Since then, I have met someone else. We plan to marry. He is not a witness. I lived with him for several months, then moved back to my hometown. We are engaged.
Since my return, I have been told that in order for my exhusband to remarry, I need to be dealth with. I already told the elders that I was living with my fiancee (it was either me, or my family telling them, so I chose to do it) and the CO himself told me that that was all they needed and that my ex was free to remarry. A few months later, I am told that a letter from the society (I guess the elders wrote them because they didnt know what to do) told them to deal with me before my ex can proceed to get on with his life. I phoned the so called chairman of the judicial comittee, crying and begging them to leave me alone. I was given ultimatums, threatened ("If you dont meet with us, we will proceed without you!") He asked me if I was in a relationship now. I told him it was none of his business. He tried to tell me that they wanted to help me. I laughed through my tears. I hung up on him and wrote my DA letter after that.

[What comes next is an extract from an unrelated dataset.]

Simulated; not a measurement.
{"formula": "Cr3Co3B4", "space_group": "Amm2", "property": "magnetic ground state among collinear orders", "method": {"name": "r²SCAN", "program": "dft", "known_error": "On metals of V to Ni other than oxides and halides in our tests, it told rightly whether a magnet has a net moment or is an antiferromagnet in 82 of 96, made strong magnets' net moments 14% too large on average, and gave moments to 13 of 22 that have no magnetic order. Its competing phases and elements may have used any of our builds. Put on one zero, their energies agreed within 0.13 meV per atom in nine of ten, but about one magnetic run in fifty ended in another state."}, "notes": ["The moments are spins alone, and a site's is that within a sphere whose radius is about 0.4 of its atom's shortest bond.", "A label such as Cr1 counts that element's sites, in the structure's order.", "The polarisation is averaged over about 0.1 eV.", "Moments that are too large can reverse the polarisation's sign, as they do in iron.", "r²SCAN puts the magnetic metals Cr, Fe and Co too low in energy beside many of their compounds, so one that has been made can seem unstable, most of all where that element is among its competing phases.", "In our tests r²SCAN made most magnetic metals' net moments too large, a few by over half. A weak moment can be several times too large, and even a large one may not be real."], "caution": "Some of these results are doubtful; see the notes after them.", "structure": {"cell": {"a": 3.16, "b": 7.512, "c": 7.336}, "sites": [["Cr", "2a", 0, 0, 0], ["Cr", "4d", 0, 0.1769, 0.3301], ["Co", "2a", 0, 0, 0.6504], ["Co", "4e", 0.5, 0.2476, 0.0781], ["B", "2b", 0.5, 0, 0.2115], ["B", "2b", 0.5, 0, 0.4587], ["B", "4e", 0.5, 0.1177, 0.8223]], "relaxed_in": "r²SCAN", "starting_structure": "a calculated one, made by putting other elements into a structure from the Materials Project or the Crystallography Open Database and relaxing it with the learned potential PET-OMat"}, "values": {"magnetic_order": "ferrimagnetic", "kind_of_order_is_decided_in_this_method": false, "net_moment_μB_per_formula_unit": 2.72, "magnetisation_T": 0.36, "site_moments_μB": {"Cr1": -1.72, "Cr2": 1.71, "Co2": 0.55, "B1": -0.04, "B2": -0.07}, "spin_polarisation_at_fermi_level_percent": 5, "list_of_orders": [{"order": "the ground state's order (spins opposed in all of the Cr1–Cr2 pairs at 2.73 Å and none of the Cr1–Cr1 pairs at 3.16 Å)", "energy_meV_per_magnetic_atom": 0}, {"order": "spins opposed in none of the Co1–Cr1 pairs at 2.56 Å, all of the Co1–Cr2 pairs at 2.70 Å, all of the Cr1–Cr2 pairs at 2.73 Å and all of the Cr1–Cr1 pairs at 3.16 Å (1.1 μB on Co)", "energy_meV_per_magnetic_atom": 35}, {"order": "spins opposed in all of the Co1–Cr1 pairs at 2.56 Å, all of the Co1–Cr2 pairs at 2.70 Å, all of the Cr1–Cr2 pairs at 2.73 Å and all of the Cr1–Cr1 pairs at 3.16 Å (0.6 μB on Co)", "energy_meV_per_magnetic_atom": 44}]}, "ground_state": {"method": "r²SCAN", "program": "dft", "energy_above_hull_meV_per_atom": 60}, "notes_on_the_results": {"notes": ["By their coarse meshes of k-points, the list's energies can be several meV off.", "The magnetic order is undecided, since the lowest states are too close to rank with confidence. One of them has a net moment of 3.4 μB per formula unit, and the values are for another. Spins are parallel out to 2.48 Å, and opposed in all of the Co2–Cr1 pairs at 2.51 Å and in none of the Cr2–Cr2 pairs at 2.66 Å.", "This is the lowest state found from 30 collinear starts. The list's distances and energies, per magnetic atom, are from rougher runs with fewer k-points, on the structure relaxed from parallel spins. With the two compared states relaxed and with the full k-points, this state lies 17.5 meV per magnetic atom below parallel spins. The list leaves out further states, from +51 up. The atoms that count as magnetic here are all of the Cr and 2/3 of the Co."]}}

That night, he phoned my house. I refused to speak to him. He told my dad that they decided to DF me and that I could appeal within 7 days. My dad said there was nothing to appeal, I made the decision. The elder raced to my house to pick up the DA letter. I told my dad to tell him that they better announce it that I DA'd myself, not the other way around. The elder said he would "dicuss it with the brothers."
I am distraught. I am 28 and have been baptized for 12 years. My mother, and brother in law are baptized and live in this house. My sister is studying. I feel sick inside, even though I know it is what I had to do. I feel like I have been sentenced to death.